* Work to complete:
According to the text on outsourcing and American business, what has set in because the success of American Business has been so long and so continuing?

* Source extract:
========
Consider this.. IF the current outsourcing of some elements of IT and White Collar jobs continue because the 'shrinking' of the world allows companies to outsource things like accounting, elements of IT and such overseas to locations like China, India and so forth. China is one of the fastest growing technological countries.. India has a MASSIVE educated worker base that we rely on for a lot of business elements.

Why not grow your own tech base by supporting education? Well that is where American Industry and Businesses have failed. The success of American Business has been so long and so continuing that hubris has set in. Short term gains are largely the business of the day. We're, as a country are teetering on AA+ to AA credit rating, and without looking at our debt and infrastructure (HERE) issues we'll be continuing to fail.
========
* Information provided:
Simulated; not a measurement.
{"material": "amorphous Mg₀.₆Al₀.₄O₁.₂ on Si", "family": "amorphous insulators on silicon, germanium and other cubic channels", "design": {"channel": "Si", "host": "Mg", "guest": "Al", "share": 0.4, "nitrogen": 0}, "what": "one periodic stack of amorphous Mg₀.₆Al₀.₄O₁.₂ and Si(001), with two interfaces", "formula": "Al26Mg39O94Si88", "method": "A stack is periodic, with two abrupt interfaces on Si(001), and has no native oxide, interlayer, hydrogen or fixed charge. The insulator has just enough extra anions to take the electrons of the faces' cut bonds. The insulator was melted and quenched between the faces by the learned potential PET-MAD, with every mass set to 25 u, under restraints that keep the channel whole, its back bonds free of anions, the anions apart and the film unpolarised. Then r²SCAN relaxed it for up to about eight steps at one k-point, with the channel's inner planes held, and lined up the two sides by the potentials at their atoms. The insulator's edges are medians over 6 cells of the glass alone, which PET-MAD quenched and r²SCAN relaxed. They are from PBE0 with 1/ε∞ of exact exchange, in one snapshot of PET-MAD's zero-point and 300 K vibrations. The channel's edges are HSE06's at r²SCAN's lattice, with the valence edge raised as spin–orbit coupling raises r²SCAN's. The code is our DFT code, but for the channel's lattice and spin–orbit shift and the glass's ε∞, which are VASP's.", "check_against_measurements": {"summary": "This method failed its check, against internal photoemission from one group on 12 channels and photoemission from seven groups on silicon. Between channels, a change in the insulator's conduction edge over the channel's valence edge was 0.68 eV off (root mean square), where 0.5 was allowed and predicting no change gives 0.70. A change of insulator was 0.69 eV off for electrons, against 0.64, and 0.87 for holes, against 0.92. Without silica, both were about twice as far off as predicting no change. Against internal photoemission, the conduction edges of insulators other than silica lay 0.5 eV too low on silicon, on average, and 0.5 eV too high on germanium. Barriers for holes were 0.7 eV too high on average, and Al₂O₃'s and HfO₂'s on silicon 0.9 to 2.3 eV too high. Nine of the alloy channels weren't compared, SiGe among them. The channel's gap, which the barrier for electrons subtracts, is unchecked, as are the density, the permittivity and the bonds.", "properties": {}}, "caveats": ["The potential feels no long-range field, and it sets where the ions near the interface end up, and so the interface's dipole. Melting eight pairs again in r²SCAN moved their mean barriers by up to 0.7 eV, and the standard errors leave that out.", "A stack has a gap if r²SCAN gives it over 0.3 eV at its one k-point. The others are averaged in, and the mean is unsound if they are the majority.", "By our own rule, a cell is partly crystallised if its cations' strongest Bragg peak is over half a perfect crystal's. Glassy ones have 0.15 to 0.4 of it, and some lie between.", "The hybrid's gaps of these glasses can miss those of real films by about 2 eV either way. Silica's is 9.9 eV against a measured 8.9 (Afanas'ev and Stesmans, 2000)."], "against_photoemission": "This very pair wasn't compared. In the check's MgO on Si, the insulator's conduction edge over the channel's valence edge is 0.80 eV below one group's measured value, and the barrier for holes is 0.31 eV above what follows from that group's gap of the insulator. This design may miss by another amount.", "this_stack": {"electron_barrier_ev": 1.645, "hole_barrier_ev": 3.638, "r2scan_gap_at_one_k_point_ev": 1.056}, 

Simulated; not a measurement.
{"material": "amorphous La₀.₉Y₀.₁O₁.₅ on 4H-SiC", "family": "amorphous insulators on GaN and silicon carbide", "design": {"channel": "4H-SiC", "host": "La", "guest": "Y", "share": 0.1, "nitrogen": 0}, "what": "one cell of amorphous La₀.₉Y₀.₁O₁.₅", "formula": "La34Y4O57", "method": "Quenched from the melt with the learned potential PET-MAD, which also gave the vibrations, and relaxed with its cell in r²SCAN (our DFT code). The gap with vibrations is from one snapshot, so its difference from the gap at rest is noisy. A gap is at Γ. It passes over one filled level for every 20 anions, and up to as many empty ones that are spread over fewer than ten atoms. The optical permittivity is from r²SCAN in VASP.", "check_against_measurements": {"summary": "Barriers for holes were compared with 18 photoemission values from three groups, mostly of simple oxides on GaN. A change of insulator within one group's values was 0.63 eV off, against 1.03 eV for predicting no change, but among the metal oxides alone it was hardly better than predicting no change. Barriers for electrons failed the same check (1.6 eV off, no better than no change), and oxynitrides, the interface's own dipole and the other properties are unchecked.", "properties": {"barrier for holes": {"bar": "missed, with an error in a change of 0.63 eV, where 0.5 was allowed and predicting no change gives 1.03", "least_change_taken_as_resolved": "0.65 eV"}}, "failed": {"barrier for electrons": "an error in a change of 1.63 eV, against a bar of 0.50 and 1.60 for predicting no change"}}, "known_limit": "Against 12 measured cases on GaN and SiC, ten of this method's conduction edges were within about 0.8 eV, as often high as low. MgO's was about 3 eV too low, and that of an oxide of Al and Ti 1.5 eV too high. So a change in the barrier for electrons between insulators was no better than predicting none.", "caveats": ["By our own rule, a cell is partly crystallised if its cations' strongest Bragg peak is over half a perfect crystal's. Glassy ones have 0.15 to 0.4 of it, and some lie between.", "The hybrid's gaps of these glasses can miss those of real films by about 2 eV either way. Silica's is 9.9 eV against a measured 8.9 (Afanas'ev and Stesmans, 2000), and MgO's barriers on GaN are 2.3 eV for holes and 0.1 for electrons, against a measured 1.2 and 2.8 (Supardan and colleagues, 2019)."], "quench_ps": 14.1, "partly_crystallised": false, "density_g_cm3": 5.901, "optical_permittivity_zz": 4.157, "gap_ev": {"r2scan": 3.656, "hse06": 4.634, "dielectric_dependent_pbe0": 5.29, "dielectric_dependent_pbe0_with_vibrations": 5.132}, "cations": {"La": {"anions_around": 6.029, "median_bond_angstrom": 2.442}, "Y": {"anions_around": 6.0, "median_bond_angstrom": 2.296}}, "largest_force_left_ev_angstrom": 0.026, "structure_from_learned_potential": {"lattice_angstrom": [[11.841, 0.0, 0.0], [0.0, 11.841, 0.0], [0.0, 0.0, 11.841]], "sites_fractional": [["O", 0.8618, 0.1999, 0.769], ["La", 0.062, 0.2348, 0.7533], ["Y", 0.6871, 0.5947, 0.0894], ["O", 0.1106, 0.3135, 0.173], ["La", 0.1431, 0.3809, 0.9889], ["Y", 0.6622, 0.0592, 0.0382], ["O", 0.5892, 0.162, 0.1872], ["O", 0.343, 0.5758, 0.219], ["La", 0.7723, 0.2127, 0.5844], ["O", 0.9808, 0.4078, 0.8812], ["La", 0.1913, 0.6944, 0.0831], ["La", 0.394, 0.7519, 0.6285], ["La", 0.5587, 0.0494, 0.3701], ["O", 0.3744, 0.0509, 0.9264], ["O", 0.4097, 0.5811, 0.7273], ["La", 0.2981, 0.3753, 0.2427], ["O", 0.0462, 0.9918, 0.7474], ["La", 0.9158, 0.9602, 0.4122], ["La", 0.9603, 0.6134, 0.9263], ["O", 0.0698, 0.1777, 0.9492], ["O", 0.9967, 0.0251, 0.2462], ["O", 0.0143, 0.6271, 0.7344], ["O", 0.227, 0.3565, 0.806], ["O", 0.2958, 0.8776, 0.7497], ["La", 0.1765, 0.9994, 0.913], ["O", 0.8884, 0.7789, 0.5249], ["La", 0.0596, 0.2924, 0.4535], ["La", 0.2365, 0.6331, 0.395], ["La", 0.0365, 0.8085, 0.653], ["O", 0.4233, 0.6981, 0.4299], ["O", 0.5787, 0.1748, 0.9199], ["Y", 0.5625, 0.3147, 0.0515], ["O", 0.8988, 0.293, 0.2936], ["La", 0.4457, 0.7925, 0.2101], ["La", 0.2382, 0.0204, 0.6119], ["O", 0.8102, 0.7337, 0.0247], ["La", 0.5512, 0.0576, 0.7329], ["O", 0.5005, 0.2668, 0.6776], ["O", 0.2374, 0.1315, 0.7647], ["La", 0.9855, 0.4704, 0.2505], ["O", 0.6132, 0.6864, 0.2402], ["O", 0.8477, 0.0342, 0.0314], ["O", 0.9082, 0.796, 0.284], ["O", 0.5235, 0.9405, 0.0931], ["La", 0.1932, 0.9675, 0.2998], ["La", 0.5789, 0.4774, 0.6291], ["O", 0.7216, 0.0338, 0.6561], ["O", 0.3651, 0.3051, 0.0453], ["O", 0.6944, 0.6383, 0.6533], ["O", 0.2195, 0.7821, 0.2619], ["O", 0.802, 0.5301, 0.217], ["La", 0.7097, 0.3358, 0.2881], ["O", 0.9172, 0.5363, 0.4298], ["La", 0.9228, 0.8663, 0.1099], ["La", 0.713, 0.839, 0.5919], ["O", 0.0394, 0.3928, 0.6206], ["O", 0.7492, 0.394, 0.6699], ["O", 0.3597, 0.7565, 0.0273], ["O", 0.6599, 0.9488, 0.8848], ["O", 0.1544, 0.4552, 0.3629], ["O", 0.3645, 0.2051, 0.3067], ["O", 0.9345, 0.1501, 0.5095], ["O", 0.6292, 0.2189, 0.4391], ["La", 0.8583, 0.011, 0.8231], ["La", 0.7826, 0.3528, 0.8771], ["O", 0.5537, 0.4231, 0.9041], ["La", 0.3824, 0.2448, 0.8412], ["La", 0.3883, 0.0987, 0.1268], ["La", 0.4194, 0.5611, 0.9254], ["O", 0.2074, 0.6812, 0.5863], ["La", 0.1865, 0.5257, 0.7146], ["O", 0.3946, 0.9628, 0.2916], ["O", 0.6497, 0.4972, 0.4395], ["O", 0.0566, 0.5468, 0.0862], ["La", 0.882, 0.5343, 0.6139], ["O", 0.7588, 0.286, 0.0674], ["O", 0.5735, 0.4477, 0.181], ["La", 0.4582, 0.8724, 0.9138], ["O", 0.0631, 0.8078, 0.9838], ["O", 0.851, 0.8304, 0.7503], ["O", 0.2135, 0.0152, 0.1122], ["Y", 0.5086, 0.5513, 0.3342], ["O", 0.3953, 0.4343, 0.4271], ["O", 0.1052, 0.927, 0.4851], ["La", 0.9588, 0.1808, 0.1274], ["O", 0.2112, 0.1996, 0.5259], ["O", 0.442, 0.0469, 0.5554], ["La", 0.4038, 0.2526, 0.4995], ["O", 0.5644, 0.6841, 0.9679], ["O", 0.7769, 0.5468, 0.9109], ["La", 0.7865, 0.6704, 0.3594], ["O", 0.5482, 0.8435, 0.7158], ["O", 0.7074, 0.9274, 0.414], ["La", 0.7044, 0.7322, 0.8437], ["O", 0.2156, 0.5671, 0.9135]]}, "structure_after_r2scan": {"lattice_angstrom": [[11.615, 0.027, -0.341], [0.027, 11.898, 0.013], [-0.341, 0.013, 12.208]], "sites_fractional": [["O", 0.8527, 0.1971, 0.7795], ["La", 0.0555, 0.2432, 0.7625], ["Y", 0.7014, 0.6002, 0.0664], ["O", 0.1221, 0.3176, 0.1627], ["La", 0.1556, 0.3851, 0.9894], ["Y", 0.6718, 0.0711, 0.0336], ["O", 0.5929, 0.1479, 0.1889], ["O", 0.3433, 0.5808, 0.2301], ["La", 0.7584, 0.2113, 0.5994], ["O", 0.9809, 0.4027, 0.8851], ["La", 0.2032, 0.696, 0.0902], ["La", 0.3919, 0.7489, 0.6324], ["La", 0.5563, 0.067, 0.3644], ["O", 0.3617, 0.0481, 0.9359], ["O", 0.4135, 0.5765, 0.7358], ["La", 0.3115, 0.3703, 0.247], ["O", 0.0417, 0.9815, 0.7428], ["La", 0.907, 0.9764, 0.399], ["La", 0.9723, 0.6192, 0.918], ["O", 0.0804, 0.1748, 0.9476], ["O", 0.9984, 0.029, 0.2477], ["O", 0.0096, 0.627, 0.7283], ["O", 0.2297, 0.36, 0.812], ["O", 0.3129, 0.8881, 0.7426], ["La", 0.168, 0.9964, 0.9122], ["O", 0.8755, 0.7376, 0.5197], ["La", 0.0447, 0.3065, 0.4583], ["La", 0.2388, 0.6352, 0.3951], ["La", 0.0277, 0.8032, 0.6414], ["O", 0.4287, 0.6968, 0.4457], ["O", 0.5593, 0.192, 0.9431], ["Y", 0.5722, 0.3138, 0.0854], ["O", 0.9109, 0.2891, 0.2742], ["La", 0.4737, 0.8023, 0.196], ["La", 0.2202, 0.0259, 0.6133], ["O", 0.8239, 0.7339, 0.016], ["La", 0.5361, 0.0441, 0.7137], ["O", 0.4931, 0.2494, 0.6859], ["O", 0.2287, 0.1322, 0.7641], ["La", 0.9964, 0.4598, 0.2345], ["O", 0.6188, 0.6736, 0.2303], ["O", 0.8597, 0.0214, 0.0237], ["O", 0.8909, 0.8121, 0.2808], ["O", 0.5334, 0.943, 0.0844], ["La", 0.198, 0.9662, 0.3007], ["La", 0.5646, 0.4853, 0.6118], ["O", 0.7105, 0.0268, 0.6475], ["O", 0.3696, 0.3128, 0.0546], ["O", 0.6799, 0.6386, 0.6524], ["O", 0.1841, 0.7786, 0.2649], ["O", 0.8043, 0.5213, 0.2025], ["La", 0.7328, 0.3594, 0.3334], ["O", 0.9025, 0.4785, 0.423], ["La", 0.9397, 0.8637, 0.1116], ["La", 0.7043, 0.8317, 0.574], ["O", 0.0364, 0.3982, 0.6284], ["O", 0.737, 0.3965, 0.6716], ["O", 0.3707, 0.7567, 0.0264], ["O", 0.6542, 0.9672, 0.8789], ["O", 0.1632, 0.4542, 0.3603], ["O", 0.3677, 0.1989, 0.3127], ["O", 0.9099, 0.1679, 0.4988], ["O", 0.6208, 0.2349, 0.4516], ["La", 0.8522, 0.0043, 0.8189], ["La", 0.7785, 0.3571, 0.8809], ["O", 0.5904, 0.4618, 0.9857], ["La", 0.3815, 0.2346, 0.8488], ["La", 0.3863, 0.0949, 0.1227], ["La", 0.4254, 0.5672, 0.9279], ["O", 0.2019, 0.6795, 0.5837], ["La", 0.1838, 0.5257, 0.7161], ["O", 0.4024, 0.9585, 0.2795], ["O", 0.6675, 0.5236, 0.444], ["O", 0.064, 0.5514, 0.0831], ["La", 0.8673, 0.5336, 0.6035], ["O", 0.7694, 0.2557, 0.0502], ["O", 0.5552, 0.4078, 0.2399], ["La", 0.463, 0.8779, 0.9103], ["O", 0.0706, 0.8042, 0.98], ["O", 0.8429, 0.8309, 0.7304], ["O", 0.2071, 0.0041, 0.1169], ["Y", 0.5107, 0.5563, 0.3384], ["O", 0.419, 0.4437, 0.4566], ["O", 0.0886, 0.9282, 0.4847], ["La", 0.9641, 0.1788, 0.1182], ["O", 0.202, 0.2016, 0.5236], ["O", 0.4258, 0.0469, 0.5461], ["La", 0.3958, 0.2504, 0.5072], ["O", 0.5704, 0.6984, 0.9535], ["O", 0.7836, 0.5528, 0.8956], ["La", 0.7977, 0.6634, 0.3427], ["O", 0.5557, 0.8397, 0.7079], ["O", 0.7004, 0.9326, 0.4076], ["La", 0.7055, 0.7297, 0.8267], ["O", 0.2179, 0.5717, 0.9143]]}, "run_times": ["r²SCAN and HSE06 on the channel's crystal in our DFT code (8 atoms): 8 s on 16 vCPUs (Intel Xeon).", "melt, quench and vibrations of the glass with PET-MAD, 6 runs (95 atoms): 1,788 to 1,852 s each on 4 vCPUs (AMD EPYC).", "r²SCAN relaxation of the glass in our DFT code, 6 runs (95 atoms): 297 to 774 s each on 16 vCPUs (AMD EPYC, Intel Xeon).", "levels of the glass in our DFT code, once with HSE06 and twice with dielectric-dependent PBE0, 6 runs (95 atoms): 332 to 578 s each on 16 vCPUs (AMD EPYC, Intel Xeon).", "melt and quench of the insulator on the channel with PET-MAD, 10 runs (265 atoms): 1,187 to 1,265 s each on 16 vCPUs (AMD EPYC).", "r²SCAN relaxation of the stack in our DFT code, 10 runs (361 atoms): 265 to 736 s each on 16 vCPUs (AMD EPYC, Intel Xeon)."]}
========
* Result below:
Hubris.